So if the PC goes last one round, uses his power that creates a 1 round zone, and then ends up going first/second the next round, his power would fizzle before it really had a chance to do anything.

To account for that, you'd have to start keeping track of what round an effect ends (rather than simply saying at the end of person Xs turn).

Or, the flip side, some monsters have auras that cause effects to any an ally/enemy that starts its turn near it. By going first one round and then last the next round it could get a boost to how much damage its really doing (potentially damaging a PC twice - once the first round and a second time the second round) without even moving yet if went first then last.
 

Thanks, I didn't think about that, however now that I am thinking about it, wouldn't it just balance itself out?

Sometimes your effects wouldn't last as long and sometimes they would last longer?
 

Thanks, I didn't think about that, however now that I am thinking about it, wouldn't it just balance itself out?

Sometimes your effects wouldn't last as long and sometimes they would last longer?

It would balance "in the grand scheme" -- however, some players might get annoyed/frustrated if they feel they "wasted" a power use because it had no real effect (as if it were a player that just kept missing on attack rolls).
 

It would greatly add to the luck element in fights. Getting 2 turns in a row before your opponent, or letting them act twice without a chance to react, heal, save, etc, makes a huge difference. And adding more luck swinginess to fights results in more lethality overall, which is why fumble rules suck and critical hits were nerfed in 4E.

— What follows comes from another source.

Computed values

DFT (r2SCAN) gives a neutral silicon vacancy (V_{Si}) in HfNiSi (space group Pnma) (in the silicon-rich limit) an unrelaxed defect formation energy of 4.03 eV and a total magnetic moment change ΔM of 0.0 Bohr magnetons. hybrid DFT (HSE06) gives the scandium–gallium complex (Sc_{Hf}–Ga_{Hf}) in ordered Hf₀.₅Zr₀.₅O₂ (space group Pc) (atomically ordered alloy) (remark: the host may rearrange around Ga_Hf–Sc_Hf(0)) a pairing energy (> 0 is attractive) for Ga_{Hf} (q = 0) + Sc_{Hf} (q = 0) ⇌ (Ga_{Hf}–Sc_{Hf}) (q = 0) of 0.89 eV. r2SCAN+rVV10 with HSE06 band edges predicts that a tellurium interstitial (Teᵢ) in W₃Te₂Se₄ (space group P6̄m2) (in the growth environment that most promotes this defect) (remark: further charges may be stable) has a formation energy at the VBM for charge state 0 of 1.65 eV and a formation energy at the VBM for charge state -2 of 4.46 eV. r2SCAN+rVV10 gives the (001) surface of Ag3SnSe2S2 (space group C2) (ending in half a plane of Ag over Se) a WF of 5.8 eV. DFT (r2SCAN) predicts that LaMg₄Co(001) (space group Pmma) (top layer Mg, then 2 Mg and, on the other side, top layer Co, then 2 Mg) has a mean surface excess energy per unit area of 0.86 J/m2 and an isotropic part of the mean tensile surface stress of 0.3 N/m. r2SCAN with HSE06 band edges gives an oxygen interstitial (Oᵢ) in BaBi₂O₆ (space group P3̄1m) a trap level Et − Ev (+4/+3) of 0.07 eV, a trap depth Ec − Et (+4/+3) of 2.75 eV, a trap level Et − Ev (+1/0) of 1.71 eV and a trap depth Ec − Et (+1/0) of 1.11 eV. hybrid DFT (HSE06) gives an oxygen vacancy (V_{O}) in double perovskite La₂ZnTiO₆ (4e Wyckoff site, (x, y, z) = (0.34, 0.22, 0.04)) a trap level Et − Ev (+2/+1) of 3.16 eV, a trap depth Ec − Et (+2/+1) of 1.52 eV, a trap level Et − Ev (+1/0) of 3.24 eV, a trap depth Ec − Et (+1/0) of 1.44 eV, a trap level Et − Ev (0/−1) of 3.83 eV and a trap depth Ec − Et (0/−1) of 0.85 eV. r2SCAN+rVV10 predicts that the (101) surface of K2SeBr6 (space group P4/mnc) (ending in Br over KBr, from the bulk band edges) has an ionization potential (IP) of 6.5 eV. r2SCAN+rVV10 with HSE06 band edges predicts that sulfur at the chlorine position (S_{Cl}) in LiNb₆Cl₁₉ (space group Pmma) (4j site at (0.15, 0.5, 0.93)) has a trap level Et − Ev (+1/0) of 0.19 eV, a trap depth Ec − Et (+1/0) of 1.49 eV, a trap level Et − Ev (0/−1) of 1.07 eV and a trap depth Ec − Et (0/−1) of 0.61 eV. hybrid DFT (HSE06) gives interstitial F in SrMgF4 (space group Cmc21) a trap level Et − Ev (+1/0) of 0.89 eV, a trap depth Ec − Et (+1/0) of 8.24 eV, a trap level Et − Ev (0/−1) of 2.31 eV and a trap depth Ec − Et (0/−1) of 6.81 eV. r2SCAN+rVV10 gives the (101) surface of CuAlSe2 (space group P42/m) (ending in Se over AlSe) a depth of empty surface states below the conduction band minimum of 0.21 eV and a tensile surface stress τ averaged over in-plane directions of 0.2 N/m. r2SCAN with HSE06 band edges gives Mg vacancy in SrMgSbF (space group P4/nmm) (in the growth that favours it most) (remark: further charges may be stable) a formation energy with the Fermi level at midgap of 0.78 eV.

Why does randomness increase lethality, you ask, since the luck cuts both ways? Here's a simplified illustration. You have the Sword of Luck. Whenever you roll a 20 while wielding it, you immediately slay whatever you're fighting. Orcus, Orcus's Mommy, doesn't matter. But whenever you roll a 1, you die.

Luck will be bad sometimes and good sometimes. Any rule that makes good "better" and bad "worse" increases the chance of death in the eventual fight in which your bad luck happens.
 

It'd make a warlord's job a heck of a lot more difficult. I don't know about clerics, but I play a warlord in a 4-person game with a rogue, warlock, and wizard. One of the first things I and the Rogue try to do is to pair up our initiative orders correctly so that I go directly before him. That way, a bonus I confer to him (e.g., Furious Smash) doesn't lose its usefulness in the shuffle of combat (e.g., an enemy shifting away so we have to reposition ourselves for flanking).
 

Just out of curiosity, why do you want to do this? A long time ago I played AD&D with rollling initiative every round and it was horrible. The time spent rolling dice, the illogical things that happened because people took two turns in a row...

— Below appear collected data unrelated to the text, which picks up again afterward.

Simulation summary

wurtzite gallium(III) nitride, titanium in an interstitial position (Ti_i), charge +1, spin 3/2, about C3v symmetry, nucleus: Ga with 4 N at 1.94 to 1.95 Å, 5.63 Å from the atom with the most spin, mean of 3 alike by r2SCAN on HSE06 geometries (remark: the ground state is unsure; the isotropic part lacks core polarization; in a test radical the isotropic part was over 25% off the all-electron value) => isotropic ⁶⁹Ga hyperfine coupling a 7.95 MHz, axial ⁶⁹Ga hyperfine coupling b (A∥ = a + 2b) 0.15 MHz
beta-gallia (C2/m, no. 12), oxygen–gallium divacancy (VO–VGa), charge 0, spin 1/2, on the Ga site with 4 O at a mean 1.84 Å and the O site with 3 Ga at a mean 1.91 Å, about Cs symmetry, nucleus: Ga with 4 O at 1.82 to 1.87 Å, 4.29 Å from the atom with the most spin by DD-PBE0 on HSE06 geometries (remark: the isotropic part lacks core polarization) => isotropic ⁶⁹Ga hyperfine coupling a -3.74 MHz, axial ⁶⁹Ga hyperfine coupling b (A∥ = a + 2b) 0.38 MHz
InGaZnO4 (P2/m), Zn on Ga's site next to Zn on Ga's site, Ga and Zn ordered in rows, charge -1, spin 1/2, about Cs symmetry, nucleus: Ga with 5 O at 1.88 to 2.03 Å, 4.0 Å from the atom with the most spin, mean of 2 alike by DD-PBE0 on HSE06 geometries (remark: the isotropic part lacks core polarization) => isotropic ⁶⁹Ga hyperfine coupling a -6.48 MHz, axial ⁶⁹Ga hyperfine coupling b (A∥ = a + 2b) 0.53 MHz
Crystal, Space group, Case, Method, Remark, Magnetization M [μB per atom], expt.
tetragonal Cr3NiAl4, P4/mmm, -, PBEsol, -, 0.94, -
cubic molybdenum tribromide, Pm-3m, -, PBEsol, not the ground state; doubtful, 0.72, -
Sc2NiAlO6, R3, -, PBEsol, -, 0.10, -
cubic MnPd2Au, Fm-3m, -, r2SCAN, -, 1.18, -
trigonal HfVS3Te, P3m1, (0001) in-plane biaxial strain of -3%, TM, -, 0.20, -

I suppose you could say the battles were more unpredictable this way, but I don't think this is the best way of achieving this effect.
 

If by your own contention, it doesn't greatly change things, why artificially increase the length of combat for little to no value to your group?

It doesn't even make sense logically. On the surface you want to say "but everyone doesn't act in a choreographed fashion in combat" which while true, no person in combat really gets huge speed bursts and slow bursts (for lack of better description) either.

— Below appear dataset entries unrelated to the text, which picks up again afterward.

[PBEsol] monoclinic SrBaC2O6 (P21/m, #11): G_H = 22.34 GPa, Young's modulus (Voigt–Reuss–Hill average) = 59.44 GPa, maximum phonon frequency at Γ (simulation cell) = 1503 1/cm, ν_H = 0.330, polycrystalline longitudinal elastic wave velocity v_l = 4.695 km s⁻¹, S-wave velocity of the polycrystalline material = 2.363 km s⁻¹
[SevenNet-l3i5 (machine-learned potential)] hexagonal Cd3Pt2Sr (P6/mmm, #191): G_H = 26.32 GPa, Young's modulus (Voigt–Reuss–Hill average) = 71.24 GPa, elastic tensor component C11 = 97.72 GPa, elastic tensor component C12 = 57.92 GPa, elastic tensor component C13 = 72.01 GPa, elastic tensor component C33 = 162.7 GPa
[rVV10] monoclinic TiZrBr8 (P2, #3): G_H = 7.78 GPa, Young's modulus (Voigt–Reuss–Hill average) = 20.06 GPa, ν_H = 0.289
[SevenNet-l3i5 (machine-learned potential)] tetragonal Ni2RhLu3 (P4/mmm, #123): G_H = 26.14 GPa, Young's modulus (Voigt–Reuss–Hill average) = 72.19 GPa, elastic tensor component C11 = 148.6 GPa, elastic tensor component C12 = 78.80 GPa, elastic tensor component C13 = 76.11 GPa, elastic tensor component C33 = 148.4 GPa
[PBEsol] Zn2CdTeO6 (R3): G_H = 43.36 GPa, Young's modulus (Voigt–Reuss–Hill average) = 118.7 GPa, elastic tensor component C11 = 246.9 GPa, elastic tensor component C12 = 145.5 GPa, elastic tensor component C13 = 97.49 GPa
[MACE-MPA-0 (machine-learned potential)] tetragonal AuNi2La3 (P4/mmm, #123): G_H = 8.63 GPa, Young's modulus (Voigt–Reuss–Hill average) = 24.61 GPa, elastic tensor component C11 = 85.55 GPa, elastic tensor component C12 = 40.14 GPa, elastic tensor component C13 = 42.24 GPa, elastic tensor component C33 = 80.44 GPa
[BEEF-vdW] orthorhombic Cd4SSe2Te (Amm2, #38): G_H = 13.59 GPa, Young's modulus (Voigt–Reuss–Hill average) = 36.62 GPa, ν_H = 0.348, polycrystalline longitudinal elastic wave velocity v_l = 3.372 km s⁻¹, S-wave velocity of the polycrystalline material = 1.630 km s⁻¹, Debye temperature Θ_D from the average sound velocity = 173.3 K
[MACE-MPA-0 (machine-learned potential)] trigonal Ga4B2As3Sb3 (P3m1, #156): G_H = 23.22 GPa, Young's modulus (Voigt–Reuss–Hill average) = 61.71 GPa, elastic tensor component C11 = 80.30 GPa, elastic tensor component C12 = 40.62 GPa, elastic tensor component C13 = 45.32 GPa, elastic tensor component C33 = 133.3 GPa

So in short, yeah you can do it. It was even a variant rule in prior editions.

But why would you?
 

I would severely dislike this rule too, as a Warlord player, who likes to know where everyone is going on the initiative order. We delay actions, ready actions, etc. quite frequently, not to mention all the kinds of bonuses people get till the end of their next turn. If the power that I went through great lengths to hit with, does nothing because of re-rolled initiative, I'd be rather upset. Similarly if I was stunned until the end of a monster's next turn, I'd hate to have to spend 2 turns stunned. Being stunned is already quite boring and frustrating.

This does not make a good house rule with the current rule set.
 

Part of the balancing of delaying and readying is that you move your initiative to the new lower number, rerolling would negate that. In addition, what happens if someone is still delaying at the start of the next round? Do they get to roll, or are the now missing an action for the entire combat?